As Pip Mothersill notes in “Inviting Feedback,” it is this “messiness and openness to new possibilities,” this “slow, convoluted, surprising friction,” that appeals to designers in particular.25 Design rarely follows a clear or straightforward path. Instead, it is an iterative, meandering search for interesting questions and possible values in an ambiguous and dynamic space of possibilities. Designers make their way through this indeterminate space, often with very little guidance. Play frees the designer to explore without considering consequence. For designers, the playful path is a meandering one; at times unpredictable enough that it surprises even the designer. But these behaviors are not unfortunate byproducts that the experienced learn to ignore. Instead, they are core components in the expert designer’s creative practice. To quote architecture professor Malcolm McCullough, “The master at play improvises.”26

Certain Risk

The image of designers‐at‐play emerging here is quite different from the depiction of play borne by most modern game‐playing AI. True, in both cases we see exploration, inquiry, perhaps even flickers of creativity, but while some of the observable behaviors and attributes may appear the same, there exists an important difference: The play that designers exhibit indicates a willingness to change and an embrace of complexity that goes beyond traditional notions of goal‐oriented problem‐solving.

To tease this distinction out, consider a parallel dialogue adopted by craftsman David Pye. In The Nature and Art of Workmanship, Pye discusses the difference between the workmanship of certainty and the workmanship of risk. The former, he argues, is an attempt to predetermine the result of the work before it ever begins. Pye uses the example of printing, where the process is unified to the point that each produced print is an exact copy of the others.27 The certainty in the process is absolute, and the predetermined result irons out variegation in favor of reproducible content. Anthropologist Tim Ingold has another term for certainty: the mechanical ideal.

…while I would concede that the perfect machine is an ideal that cannot be realised in practice, the mechanical ideal is nevertheless driven by an aspiration of systemic closure. While in operation, the machine is designed to be as exact as possible in the execution of a course determined by settings fixed in advance. It should not feel anything even though perhaps it does.28

Contrasting these depictions, Pye describes the workmanship of risk as:

...workmanship…in which the quality of the result is not predetermined, but depends on the judgment, dexterity, and care which the maker exercises as he works... The workmanship of risk has no exclusive prerogative of quality. What it has exclusively is an immensely various range of qualities, without which at its command the art of design becomes arid and impoverished.29

The workman incorporates risk intentionally, even when it might be avoided, knowing that doing so opens up a wealth of creative avenues. This distinction can be difficult to spot, as it exists regardless of the activity engaged. Thus, whereas the novice jazz player turns to the certainty of known licks to mimic a risky performance, the expert classical musician breathes risky new life into a seemingly certain set of notes. The difference is one of disposition: It is the orientation to the work, regardless of final outcome or possibility.

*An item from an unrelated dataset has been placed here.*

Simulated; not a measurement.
{"formula": "BaMnS3", "space_group": "C2/c", "property": "orbital make-up of the electronic states", "method": {"name": "r²SCAN, with Löwdin's projections of the states", "program": "our DFT code", "known_error": "In our tests on 61 crystals, our DFT code and VASP agreed within 0.05 eV on a centre and 1 point on a share nine times in ten, but another choice of orbitals often changes a share by 10 to 60% of itself, and typically moves a centre by 0.1 eV, or by 0.3 for an early metal's d and 0.7 for a metal's p."}, "notes": ["Our DFT code projects the states on free atoms' orbitals, made orthogonal by Löwdin's method, and our own script averages over energy, so counts and shares are approximate.", "A shell's centre is the mean energy of the middle 80% of its filled states, over all its element's atoms, and its marks are the means around their 10% and 90% points. Its count includes its share of the bonds, so a formally empty shell has one too.", "Energies are from the valence-band top, and states are counted down to −12 eV, or −17 for Ba 5p and S 3p. A shell may have gaps between its marks, so its centre is a mean and needn't be a level. Weight in a distant band can pull a mark far out, and the centre too.", "The shares of the highest filled and the lowest empty state are means over any states that are degenerate with them. Those within 0.3 eV can differ, since a flatter band nearby can outweigh that state.", "The rest of the states lies in shells that aren't named, such as most elements' outer s, or in no orbital, as between the atoms. Most metals' empty p shells aren't projected on, so their neighbours' counts and shares take in part of that weight.", "The empty d shell of Ba is projected on for the shares, and not for the counts.", "The d shell of Ba is wide enough to take in part of the neighbours' states, so its weight in the filled states can be too high.", "These states are calculated without spin–orbit coupling, which would split Ba 5p.", "The remaining notes are on the crystal's structure and ground state.", "r²SCAN can choose the wrong magnetic order, or give one to a crystal that really has none."], "caution": "The crystal's structure or ground state is in some doubt; see the notes after the results.", "values": {"filled_shells": {"Ba 5p": {"electrons_per_atom": 6.0, "centre_eV": -12.7, "lower_mark_eV": -13.4, "upper_mark_eV": -11.9}, "Mn 3d": {"electrons_per_atom": 5.3, "centre_eV": -3.45, "lower_mark_eV": -4.8, "upper_mark_eV": -1.8}, "S 3p": {"electrons_per_atom": 4.9, "centre_eV": -2.59, "lower_mark_eV": -4.7, "upper_mark_eV": -0.6}}, "shares_within_0.3_eV_of_the_valence_band_top_percent": {"S 3p": 94, "Ba 5d": 2, "Mn 3d": 1, "the rest": 2}, "shares_within_0.3_eV_of_the_conduction_band_bottom_percent": {"Mn 3d": 45, "S 3p": 40, "Ba 5d": 10, "the rest": 4}, "shares_of_the_highest_filled_state_percent": {"S 3p": 93, "Ba 5d": 3, "Mn 3d": 3, "the rest": 1}, "shares_of_the_lowest_empty_state_percent": {"S 3p": 44, "Mn 3d": 40, "Ba 5d": 12, "the rest": 3}}, "structure": {"cell": {"a": 6.718, "b": 11.58, "c": 5.799, "beta": 95.71}, "sites": [["Ba", "4e", 0, 0.3317, 0.25], ["Mn", "4a", 0, 0, 0], ["S", "4e", 0, 0.8402, 0.25], ["S", "8f", 0.2393, 0.0787, 0.2778]], "relaxed_in": "r²SCAN", "starting_structure": "a calculated one from the Open Quantum Materials Database"}, "ground_state": {"method": "r²SCAN", "program": "our DFT code", "energy_above_hull_meV_per_atom": 0, "magnetic_order": "antiferromagnetic"}, "notes_on_the_results": {"notes": ["The highest energy at which Ba 5p holds most of the states is −12.43 eV, with no empty range between that and the next filled states.", "The remaining notes are on the crystal's structure and ground state.", "Without a U, the gap in r²SCAN of a compound with moments on an open d shell can be several times too narrow."]}, "run_times": {"this_property": ["Our DFT code, r²SCAN single point with density of states, 2 runs (20 atoms, 75 k-points, 450-point k-mesh for the density of states, spin-polarised): 62 to 63 s each on 16 vCPUs (AMD EPYC).", "Of these, the runs added for the analysis of the shells (methods run: r²SCAN) used 17 vCPU-minutes.", "Of these, the runs added for the analysis of the band edges (methods run: r²SCAN) used 17 vCPU-minutes.", "A calculation may also rest on runs that weren't added for it."]}}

Implementing Computational Play

Computational Play Framework

Play occupies a critical role in our design process, but this does not necessarily make it difficult to model. In fact, it is entirely possible to generate playful behavior in autonomous computational agents. Computational play is a proposed framework for this implementation.30 It adopts as its motivation two core beliefs: First, that creative design tasks will eventually be within reach of autonomous, artificially intelligent systems, and second, that creative design processes involve more than the optimized search strategies and complexity reduction techniques currently dominating artificial intelligence discourse (and, in turn, modern game‐playing AI). The framework is a step toward equipping autonomous computational agents with the freedom they need to engage in play‐driven creative design.

The first component of the framework stipulates that computational play is facilitated by multimodal representation conducted by the player. This can take a variety of forms, but the process must be significant enough that it requires the player to translate its own work between different modalities, reinterpreting the content along the way. An example is the designer’s tendency to sketch. This externalizing process is key to the designer’s ability to shed a cognitive bias and approach a topic from a different perspective.31 Insisting on multiple modes of representation acknowledges that the process of translation often ignites our subconscious, causing the kind of insight that often proves so fruitful to the design process.

Second, computational play is iterative. Combined with the insistence upon multimodal representation, this lends play a cyclical structure. Iteration opens the design process up to shifting contexts and changing requirements, granting the same level of importance to both question and problem. At the same time, it also results in a natural discretization of the creative process that is conveniently applicable to computation.

The third characteristic of computational play is its focus on generative techniques that do not rely upon results for justification. Players—as well as designers, artisans, craftspersons, and many other creative professionals—improvise. With this, they demonstrate a tendency to act first and evaluate second. This unrestricted generation of content yields material that can then be incorporated in the next iteration of the design process.

It is not enough to simulate playful behavior through observable qualities, however. We must also come to terms with the inferred, the personal, the very subjective nature of play: its autotelism, or reliance on internal motivation. As the activity of an autotelic subject, play is pursued for play’s sake, leading to an autonomy and independence from external constraint.32 Designers rely on this detachment from external concern in order to explore illogical ends, non‐optimal tangents, and personal pursuits. An autotelic designer engaging in true play is able to embrace risk in ways that enable her to deal creatively with life’s complexities. Driven by autotelism, play stays the whip, and resists the reduction of the creative process to goal‐oriented problem‐solving.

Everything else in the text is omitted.